The 700MHz spectrum band currently used for digital-terrestrial broadcasting in Europe should be allocated to wireless broadband use by 2020, give or take a couple of years, while broadcasters should be given regulatory security over their rights to use remaining UHF spectrum below 700MHz until 2030, according to a report presented by former EU commissioner Pascal Lamy to EC vice-president Neelie Kroes yesterday. 

Lamy also proposed that a review should be undertaken by 2025 to assess technology and market developments.

The report suggested that a 2020 time-frame for the transition would enable spectrum users and citizens alike to minimise the costs associated with the change.

He also proposed that Europe should reject any plans for primary allocation of mobile to the 470-694MHz band, which is already allocated to broadcasting on a primary basis, at the World Radiocommunication Conference next year.

The EC High-Level Group on UHF spectrum, while agreeing on the importance of digital-terrestrial TV, has yet to reach a consensus on when and how to repurpose the 700MHz band, although this will be a key topic at the forthcoming WRC.

“For too long the broadband and broadcasting communities have been at loggerheads about the use of the UHF spectrum band. There have been many different views and perspectives. On the basis of discussions with the two sectors, I have put forward a single scheme that could provide a way forward for Europe to thrive in the digital century,” said Lamy.
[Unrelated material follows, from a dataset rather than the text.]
[r2SCAN] Ti4SiN3 (space group P63/mmc), at 300 K (remark: metallic, and in good metals electrons carry most of the heat; the lattice part leaves out scattering by electrons, so may be too high): electronic thermal conductivity κ_e at 300 K estimated using the Wiedemann-Franz law = 20 W m⁻¹ K⁻¹, phonon thermal conductivity = 15 W m⁻¹ K⁻¹, isotopically pure κ_ph = 15 W m⁻¹ K⁻¹, lattice thermal conductivity of a polycrystal with 100 nm grains = 9.5 W m⁻¹ K⁻¹, phononic thermal diffusivity = 5.0 mm²/s, heat capacity at constant volume (C_v) = 2.90 MJ/(m³ K), heat-capacity-weighted mean anharmonic linewidth relative to frequency (%) = 1.2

“”Pascal’s report lays down a path for creating capacity for fast wireless broadband everywhere and for ensuring a stable and predictable future for terrestrial broadcasting, while allowing those Member States that want to move forward more quickly to do so. It would also ensure sustainable co-existence, as both sectors focus increasingly on advanced media services. This is essential to secure our changing digital future and hold our own in international negotiations,” said Kroes.